The lowering of our long-term rating on Alpha primarily reflects
our view of the heightened economic and industry risks in Alpha’s home
banking market, posed by developments in Greece’s sovereign
creditworthiness. The ratings now reflect our view of Alpha’s higher
credit risk profile compared with that of its Western European peers;
greater vulnerability to a weaker economic environment than previously,
which is likely to negatively affect the bank’s profitability and asset
quality; funding imbalances, which increased rapidly in 2010; and risks
arising from exposure to Southeastern European markets. The ratings on
Alpha are supported by our view of the bank’s valuable franchise in its
domestic market and increasingly diversified business profile.

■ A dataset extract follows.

In0.375Al0.625Sb/In0.875Ga0.125Sb interface, strained to CdTe (001) by ML-HSE06 + spin-orbit coupling (remark: this method failed a lab check) → electron barrier from the first layer into the second -0.7 eV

We anticipate that Alpha’s asset quality is likely to deteriorate
further in 2011, on the back of what we see as ongoing deterioration of
the bank’s operating environment in Greece. According to our estimates,
Alpha’s total problem assets (which include problem loans past due by
more than 90 days, before write-offs) could represent about 13% of its
consolidated credit portfolio at year-end 2011. Growth in problem assets
is also, in our view, likely to lead to higher credit provisions this
year, which could end up exceeding the bank’s loss absorption capacity.
We have incorporated into our ratings on Alpha the possibility that the
bank may report operating losses in 2011, though we anticipate that any
such losses would be manageable, representing about 20 bp of adjusted
total assets. We estimate the bank’s RAC ratio before diversification at
6.7% as of year-end 2010. We believe that, at this level, Alpha’s
solvency does not immunize the bank from what we see as heightened risks
related to Greece’s economic and operating environment. Although we view
Alpha as being less exposed than its domestic peers to Greek government
bonds, its portfolio of government debt accounts for a still meaningful
0.9x the bank’s TAC as of year-end 2010, according to our estimates.

PIRAEUS

The lowering of our long-term rating on Piraeus primarily reflects
our view of the heightened economic and industry risks in Piraeus’ home
banking market, posed by developments in Greece’s sovereign
creditworthiness. The ratings also factor in our view of Piraeus’ higher
credit risk profile compared with that of its Western European peers;
exposure to Southeastern European markets; funding imbalances, which
increased rapidly in 2010; and vulnerability to a weaker economic
environment in Greece than in the past few years, which we believe will
likely weigh on its performance and asset quality. The ratings on
Piraeus remain supported by our view of the bank’s good domestic market
position, successful strategy, and focused management.

In our view, further deterioration in Piraeus’ credit portfolio is
likely to push up credit losses in 2011 to levels exceeding the bank’s
loss absorption capacity. At the same time, we believe that declining
business volumes and a still high cost of funding will likely constrain
Piraeus’ revenue stream. Given the negative operating environment we
anticipate in Greece, we are factoring into our ratings on Piraeus the
possibility that the bank may report operating losses in 2011. We
believe, however, that their impact on solvency will remain manageable;
our current ratings on Piraeus incorporate our estimate that, in such a
scenario, net operating losses would not exceed about 35 bp of average
adjusted assets in 2011. We estimate that Piraeus’ RAC ratio before
diversification was 5.9% at yearend 2010. In the first few months of
2011, the bank successfully completed a capital increase; the total
equity raised should, in our opinion, enable Piraeus to increase its RAC
ratios by about 150 bp. Nevertheless, we still believe that Piraeus’
solvency does not immunize the bank from the heightened risks related to
Greece’s economic and operating environment.